Will website speed & security be forefront of the website build?
No one can guarantee 100% security in your online presence but industry standards should be used to secure your website as much as possible and your web designer should build in relevant precautions. You may also want to take out insurance against security breeches especially if you hold visitors’ data or if there could be loss of earnings or other losses to yourself or others in the event of a security breech.
Page load speed is an important Google ranking factor because Google wants to serve the best content to their clients too and it’s been found that if a web page takes longer than 3 seconds to load, it will lose visitors. This could mean lost business for you, so it’s essential that your website is optimised for speed. You can test your website speed with tools like GTMetrix.
Will the website include basic SEO?
SEO or Search Engine Optimisation is the process of making your website attractive to search engines so that it gets higher rankings. Basic SEO includes for example optimising images, alt tagging, giving headings the correct HTML tags, security certificate, including internal and external linking and more. The web designer should integrate these into the build from the start. He should also advise on how to make your content keyword appropriate for your target search terms and advise on local SEO if your business targets a local area rather than being national or international.
III. AFTER CARE
Does the web designer offer a handover lesson?

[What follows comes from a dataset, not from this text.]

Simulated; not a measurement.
{"formula": "CsAg(NO3)2", "space_group": "C2/m", "property": "elastic stiffness", "method": {"name": "r²SCAN, from the stresses under strains of about 1% with the atoms relaxed, at 0 K", "program": "dft", "known_error": "In our tests of r²SCAN on semiconductors and insulators without moments, the bulk modulus was typically 6% from the measured one (167 crystals), and the shear modulus 4%, mostly too high (57)."}, "notes": ["The constants are the independent ones, in Voigt's notation, with x along a and y in the plane of a and b.", "The first three moduli are a polycrystal's, as Hill's means of Reuss's and Voigt's bounds, and they give the sound speeds and the Debye temperature. The hydrostatic bulk modulus is a single crystal's, in the limit of zero pressure. The minimum conductivity is Cahill's estimate of what vibrations alone would carry in the same solid fully disordered, at high temperature, and isn't the crystal's.", "An elastically stable crystal can still have unstable vibrations.", "The remaining notes are on the crystal's structure and ground state.", "r²SCAN puts Cu's and Ag's filled d levels too high, so such a compound's gap is typically 0.8 to 1.5 eV too narrow, and can close."], "caution": "Some of these results are doubtful; see the notes after them.", "structure": {"cell": {"a": 20.633, "b": 5.572, "c": 5.496, "beta": 96.13}, "sites": [["Cs", "4i", 0.0905, 0, 0.286], ["Ag", "4i", 0.3213, 0, 0.1796], ["N", "4i", 0.2597, 0, 0.6617], ["N", "4i", 0.4611, 0, 0.2344], ["O", "4i", 0.2186, 0, 0.8127], ["O", "4i", 0.2408, 0, 0.436], ["O", "4i", 0.3196, 0, 0.7322], ["O", "4i", 0.4786, 0, 0.7414], ["O", "8j", 0.0702, 0.3051, 0.7781]], "relaxed_in": "r²SCAN", "starting_structure": "a calculated one from the Materials Project"}, "values": {"bulk_modulus_GPa": 21.9, "shear_modulus_GPa": 6.6, "young_modulus_GPa": 17.9, "poisson_ratio": 0.36, "elastically_stable": true, "elastic_constants_GPa": {"C11": 38.3, "C12": 15.4, "C13": 15.5, "C22": 38.0, "C23": 11.9, "C33": 46.3, "C44": 7.3, "C55": 2.4, "C66": 5.0, "C15": 4.0, "C25": 1.1, "C35": 1.8, "C46": -0.9}, "density_g_per_cm3": 3.86, "hydrostatic_bulk_modulus_GPa": 20.7, "bulk_modulus_bounds_GPa": [20.7, 23.1], "shear_modulus_bounds_GPa": [4.9, 8.3], "universal_anisotropy_index": 3.6, "bulk_over_shear_modulus": 3.34, "young_moduli_along_x_y_z_GPa": [25.0, 30.9, 39.0], "linear_compressibilities_along_x_y_z_per_TPa": [19.8, 15.7, 12.9], "longitudinal_sound_speed_km_per_s": 2.82, "transverse_sound_speed_km_per_s": 1.3, "mean_sound_speed_km_per_s": 1.47, "debye_temperature_K": 175, "minimum_lattice_thermal_conductivity_W_per_m_K": 0.48}, "ground_state": {"method": "r²SCAN", "program": "dft", "energy_above_hull_meV_per_atom": 0, "magnetic_order": "none"}, "notes_on_the_results": {"notes": ["The crystal is so anisotropic that its polycrystal's shear modulus, and what follows from that, is only a rough guide."]}, "run_times": {"this_property": ["r²SCAN relaxation in a fixed cell for the elastic constants, 9 runs (20 atoms, 64 k-points): from 8 s (1 step) to 28 s (5 steps) on 16 vCPUs (AMD EPYC), summing to 3.2 min."]}}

If you’re going to maintain the website yourself it’s important that the web designer explains the basics of how to do that to you. Obviously it won’t be a full developer course but your web designer should offer a 20-30 minute handover lesson as an overview to allow you to look after the basics yourself.
Does the web designer offer ongoing support?
Although discussing after care may not seem the obvious questions to ask when hiring a web designer, before the project has even started, but you don’t want to hire a web designer only to have them vanish once the website is complete. Even if you choose to maintain the website yourself, if you run into difficulties will there be someone you can call and what are the hourly rates to fix any problems?
If you wish to take up a maintenance plan does the web designer offer different packages so you pay for what you need rather than having a blanket plan which you may never use most features of ?
Hopefully, these questions to ask when hiring a web designer will help you filter the best person for your project. Ultimately it’s about feeling they get your needs and are able to deliver them, being within the right budget and making sure you’re getting the product and service you think you’ve signed up for. And make sure you get it all written in a contract!